* **EXERCISE AIM**: According to the email thread on SMARTS patterns, which atomic positions are printed out when "C=C=O" is searched using "[CH0;A;X2;!R](=[$(*)])=[$(*)]"?

* **QUOTED PASSAGE**:
==================================================

Re: [Rdkit-discuss] SMARTS for =C=, #CH, #C-

2017-11-08 Thread Chenyang Shi
Dear Andy,

Thank you for a quick and thorough email. I find it very instructional,
although I need to read it a couple times more to digest it.

Cheers,
Chenyang

On Wed, Nov 8, 2017 at 2:27 PM, Andrew Dalke 
wrote:

> On Nov 8, 2017, at 21:00, Chenyang Shi  wrote:
> > =C= : [CH0;A;X2;!R](=[$(*)])=[$(*)]
>
> The recursive SMARTS notation, which is the term inside of the [$(...)],
> finds a match for the entire pattern and returns the first atom in that
> pattern.
>
> > For example, if I search "C=C=O" using "[CH0;A;X2;!R](=[$(*)])=[$(*)]",
> > >>> from rdkit import Chem
> > >>> m = Chem.MolFromSmiles('C=C=O')
> > >>> m.GetSubstructMatches(Chem.MolFromSmarts("[CH0;A;X2;!R](=
> [$(*)])=[$(*)]"))
> > ((1, 0, 2),)
> >
> > it prints out atomic positions 1, 0, 2--three positions. But I would
> expect only one position for the Carbon in the middle.
>
> The $(*) finds the pattern, which is a "*" and in this case the terminal
> carbons, and returns it. The substructure search returns 3 positions
> because the first is [CH0;A;X2;!R], the second is the first atom of "*",
> and the third is the first atom of the other "*".
>
> If you only want the first atom the entire pattern, then put the entire
> pattern in a recursive SMARTS, as in:
>
>   [$([CH0;A;X2;!R](=*)=*)]
>
> >>> pat = Chem.MolFromSmarts("[$([CH0;A;X2;!R](=*)=*)]")
> >>> mol = Chem.MolFromSmiles('C=C=O')
> >>> mol.GetSubstructMatches(pat)
> ((1,),)
>
> > Similarly, if I search "C#C" using "[CH1;A;X2;!R]#[$(*)]",
> > >>> from rdkit import Chem
> > >>> m = Chem.MolFromSmiles('C#C')
> > >>> m.GetSubstructMatches(Chem.MolFromSmarts("[CH1;A;X2;!R]#[$(*)]"))
> > ((0, 1),)
> > I would expect two separate positions such as (0,), (1,), indicating
> there are two carbon triple bonds (with an hydrogen).
>
> Since you are only looking for a single atom, try putting the entire
> pattern in a recursive SMARTS, as in
>
>   [$([CH1;A;X2;!R]#*)]
>
> >>> mol = Chem.MolFromSmiles("C#C")

==================================================

* **EXERCISE DATA**:
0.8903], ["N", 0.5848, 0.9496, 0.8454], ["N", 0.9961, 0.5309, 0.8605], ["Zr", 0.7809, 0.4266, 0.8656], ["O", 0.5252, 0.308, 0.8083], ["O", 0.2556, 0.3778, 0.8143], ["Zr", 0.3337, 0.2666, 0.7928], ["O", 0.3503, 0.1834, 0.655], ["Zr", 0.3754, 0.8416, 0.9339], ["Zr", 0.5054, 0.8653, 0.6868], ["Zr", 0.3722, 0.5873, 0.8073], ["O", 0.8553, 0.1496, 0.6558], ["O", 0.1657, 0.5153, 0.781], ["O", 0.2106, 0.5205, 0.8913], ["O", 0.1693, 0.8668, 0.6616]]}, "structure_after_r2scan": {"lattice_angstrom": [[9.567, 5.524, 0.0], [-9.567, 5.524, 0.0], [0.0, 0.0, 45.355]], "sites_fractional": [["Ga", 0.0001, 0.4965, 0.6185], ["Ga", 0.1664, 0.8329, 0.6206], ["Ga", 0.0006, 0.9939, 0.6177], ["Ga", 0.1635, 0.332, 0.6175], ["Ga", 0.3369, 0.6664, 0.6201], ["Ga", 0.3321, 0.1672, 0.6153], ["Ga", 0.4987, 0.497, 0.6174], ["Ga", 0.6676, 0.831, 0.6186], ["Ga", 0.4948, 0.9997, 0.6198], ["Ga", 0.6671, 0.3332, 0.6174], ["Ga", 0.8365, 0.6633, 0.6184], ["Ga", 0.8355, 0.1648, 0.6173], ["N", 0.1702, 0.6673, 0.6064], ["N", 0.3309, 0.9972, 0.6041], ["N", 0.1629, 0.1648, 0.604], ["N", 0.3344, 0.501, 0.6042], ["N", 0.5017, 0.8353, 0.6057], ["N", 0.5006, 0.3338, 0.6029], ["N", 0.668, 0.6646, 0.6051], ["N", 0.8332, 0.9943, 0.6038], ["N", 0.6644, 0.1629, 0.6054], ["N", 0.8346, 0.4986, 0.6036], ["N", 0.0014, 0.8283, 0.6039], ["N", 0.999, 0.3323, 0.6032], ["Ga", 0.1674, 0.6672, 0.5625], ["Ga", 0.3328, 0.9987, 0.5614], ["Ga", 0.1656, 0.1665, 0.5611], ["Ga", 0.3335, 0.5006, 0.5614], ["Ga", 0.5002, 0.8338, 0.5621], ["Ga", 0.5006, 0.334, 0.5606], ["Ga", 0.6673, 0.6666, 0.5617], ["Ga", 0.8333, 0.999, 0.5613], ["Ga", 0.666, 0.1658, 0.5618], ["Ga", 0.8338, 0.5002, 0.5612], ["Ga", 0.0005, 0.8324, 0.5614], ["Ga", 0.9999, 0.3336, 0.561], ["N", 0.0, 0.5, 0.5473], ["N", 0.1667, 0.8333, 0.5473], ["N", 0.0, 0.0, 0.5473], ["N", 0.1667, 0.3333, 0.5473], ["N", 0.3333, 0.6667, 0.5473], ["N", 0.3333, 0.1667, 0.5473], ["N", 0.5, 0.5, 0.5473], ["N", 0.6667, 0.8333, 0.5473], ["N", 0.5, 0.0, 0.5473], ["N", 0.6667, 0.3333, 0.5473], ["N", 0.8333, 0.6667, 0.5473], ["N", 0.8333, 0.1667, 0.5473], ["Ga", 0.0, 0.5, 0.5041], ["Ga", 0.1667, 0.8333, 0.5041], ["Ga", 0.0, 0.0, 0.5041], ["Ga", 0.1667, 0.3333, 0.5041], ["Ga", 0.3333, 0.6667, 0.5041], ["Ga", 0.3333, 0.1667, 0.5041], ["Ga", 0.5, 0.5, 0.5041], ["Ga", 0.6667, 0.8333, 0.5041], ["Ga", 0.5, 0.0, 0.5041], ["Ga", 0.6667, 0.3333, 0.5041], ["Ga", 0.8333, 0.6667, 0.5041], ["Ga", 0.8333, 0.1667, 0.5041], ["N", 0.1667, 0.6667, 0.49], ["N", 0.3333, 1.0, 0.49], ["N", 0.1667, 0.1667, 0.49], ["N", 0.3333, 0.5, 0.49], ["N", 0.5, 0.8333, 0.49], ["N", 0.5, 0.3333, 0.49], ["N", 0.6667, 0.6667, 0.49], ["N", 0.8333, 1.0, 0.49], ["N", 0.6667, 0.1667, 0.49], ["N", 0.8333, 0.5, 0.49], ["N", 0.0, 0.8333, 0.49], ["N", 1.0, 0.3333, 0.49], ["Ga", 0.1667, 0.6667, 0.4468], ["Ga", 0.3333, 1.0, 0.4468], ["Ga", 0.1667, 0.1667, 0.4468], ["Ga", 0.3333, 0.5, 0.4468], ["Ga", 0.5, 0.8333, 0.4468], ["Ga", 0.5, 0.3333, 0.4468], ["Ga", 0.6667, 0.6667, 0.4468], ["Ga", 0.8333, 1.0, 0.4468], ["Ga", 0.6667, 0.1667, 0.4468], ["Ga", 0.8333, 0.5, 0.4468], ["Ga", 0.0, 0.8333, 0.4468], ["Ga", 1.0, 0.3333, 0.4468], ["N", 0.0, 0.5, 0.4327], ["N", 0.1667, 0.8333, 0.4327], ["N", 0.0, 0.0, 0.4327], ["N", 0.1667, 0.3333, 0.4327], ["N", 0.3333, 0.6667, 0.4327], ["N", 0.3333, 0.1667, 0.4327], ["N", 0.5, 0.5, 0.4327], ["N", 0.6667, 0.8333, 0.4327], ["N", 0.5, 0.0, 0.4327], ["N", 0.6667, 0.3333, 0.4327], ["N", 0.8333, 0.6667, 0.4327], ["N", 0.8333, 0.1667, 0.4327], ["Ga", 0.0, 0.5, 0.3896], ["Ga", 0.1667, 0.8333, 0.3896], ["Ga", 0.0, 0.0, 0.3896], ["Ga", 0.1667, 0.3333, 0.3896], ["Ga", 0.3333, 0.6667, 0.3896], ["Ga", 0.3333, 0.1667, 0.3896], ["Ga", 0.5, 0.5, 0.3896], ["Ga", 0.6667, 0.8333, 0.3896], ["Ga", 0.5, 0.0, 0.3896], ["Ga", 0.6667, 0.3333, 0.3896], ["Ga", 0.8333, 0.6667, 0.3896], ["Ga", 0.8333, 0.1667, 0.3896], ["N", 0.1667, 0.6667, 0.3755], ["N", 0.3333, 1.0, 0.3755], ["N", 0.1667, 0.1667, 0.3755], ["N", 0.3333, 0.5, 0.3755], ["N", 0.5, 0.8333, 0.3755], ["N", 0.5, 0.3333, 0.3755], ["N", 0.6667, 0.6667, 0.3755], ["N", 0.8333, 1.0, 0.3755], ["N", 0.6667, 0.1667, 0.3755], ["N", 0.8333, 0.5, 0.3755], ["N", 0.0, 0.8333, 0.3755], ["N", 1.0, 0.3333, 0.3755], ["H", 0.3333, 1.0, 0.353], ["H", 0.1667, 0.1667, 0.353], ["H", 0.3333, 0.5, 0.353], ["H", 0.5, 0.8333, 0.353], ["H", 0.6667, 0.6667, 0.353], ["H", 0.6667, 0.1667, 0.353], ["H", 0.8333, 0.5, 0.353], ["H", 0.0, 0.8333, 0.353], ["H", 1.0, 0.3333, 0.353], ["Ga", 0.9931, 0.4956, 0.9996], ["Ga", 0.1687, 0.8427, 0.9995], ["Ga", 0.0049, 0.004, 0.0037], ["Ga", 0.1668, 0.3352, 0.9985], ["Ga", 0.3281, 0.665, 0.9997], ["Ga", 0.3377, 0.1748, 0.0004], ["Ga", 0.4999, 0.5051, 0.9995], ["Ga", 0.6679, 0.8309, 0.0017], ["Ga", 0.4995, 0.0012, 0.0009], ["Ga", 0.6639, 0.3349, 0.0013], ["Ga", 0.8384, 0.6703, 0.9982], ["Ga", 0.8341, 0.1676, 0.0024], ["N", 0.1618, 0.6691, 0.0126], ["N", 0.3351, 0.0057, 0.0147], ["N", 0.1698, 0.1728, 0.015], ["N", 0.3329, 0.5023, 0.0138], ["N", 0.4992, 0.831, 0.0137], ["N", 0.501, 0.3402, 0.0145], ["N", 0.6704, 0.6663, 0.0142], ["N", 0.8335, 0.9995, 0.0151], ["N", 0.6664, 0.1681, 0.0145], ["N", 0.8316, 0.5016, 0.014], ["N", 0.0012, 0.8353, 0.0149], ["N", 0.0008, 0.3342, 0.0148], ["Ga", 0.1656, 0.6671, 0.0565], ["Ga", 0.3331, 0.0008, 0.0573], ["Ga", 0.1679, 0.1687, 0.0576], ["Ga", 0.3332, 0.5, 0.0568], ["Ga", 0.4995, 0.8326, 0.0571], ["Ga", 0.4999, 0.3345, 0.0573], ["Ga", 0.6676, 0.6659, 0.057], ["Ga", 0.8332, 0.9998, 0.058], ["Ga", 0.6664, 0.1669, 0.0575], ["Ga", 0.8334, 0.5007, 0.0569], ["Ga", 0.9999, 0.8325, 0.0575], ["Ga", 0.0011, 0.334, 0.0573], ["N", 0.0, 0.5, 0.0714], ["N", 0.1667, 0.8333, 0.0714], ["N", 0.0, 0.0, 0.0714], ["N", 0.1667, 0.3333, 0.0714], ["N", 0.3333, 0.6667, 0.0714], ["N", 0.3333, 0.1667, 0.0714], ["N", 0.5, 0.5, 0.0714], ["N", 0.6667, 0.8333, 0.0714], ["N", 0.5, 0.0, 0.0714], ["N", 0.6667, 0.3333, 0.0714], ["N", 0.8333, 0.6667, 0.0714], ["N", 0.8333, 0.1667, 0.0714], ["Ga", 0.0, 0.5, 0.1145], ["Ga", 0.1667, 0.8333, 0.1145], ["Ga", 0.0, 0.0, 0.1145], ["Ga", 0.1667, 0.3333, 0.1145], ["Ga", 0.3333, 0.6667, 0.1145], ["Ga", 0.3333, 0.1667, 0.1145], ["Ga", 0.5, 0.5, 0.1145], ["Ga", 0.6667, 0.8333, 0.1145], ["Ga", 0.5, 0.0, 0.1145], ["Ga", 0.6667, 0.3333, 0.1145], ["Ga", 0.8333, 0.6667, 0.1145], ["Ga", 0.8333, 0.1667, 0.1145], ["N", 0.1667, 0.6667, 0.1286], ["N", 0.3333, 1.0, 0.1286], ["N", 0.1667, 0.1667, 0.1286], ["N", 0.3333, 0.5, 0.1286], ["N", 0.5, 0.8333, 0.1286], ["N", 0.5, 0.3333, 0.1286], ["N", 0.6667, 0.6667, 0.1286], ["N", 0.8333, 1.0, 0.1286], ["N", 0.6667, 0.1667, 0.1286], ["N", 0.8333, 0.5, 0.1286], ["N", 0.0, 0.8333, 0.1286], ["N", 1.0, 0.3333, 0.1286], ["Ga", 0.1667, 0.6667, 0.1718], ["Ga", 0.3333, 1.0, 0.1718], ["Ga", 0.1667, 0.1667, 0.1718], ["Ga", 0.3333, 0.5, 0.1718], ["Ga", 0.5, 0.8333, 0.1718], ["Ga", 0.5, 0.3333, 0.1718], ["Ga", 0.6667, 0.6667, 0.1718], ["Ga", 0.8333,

==================================================

* **SOLUTION FOR THIS TASK**: Positions 1, 0, 2.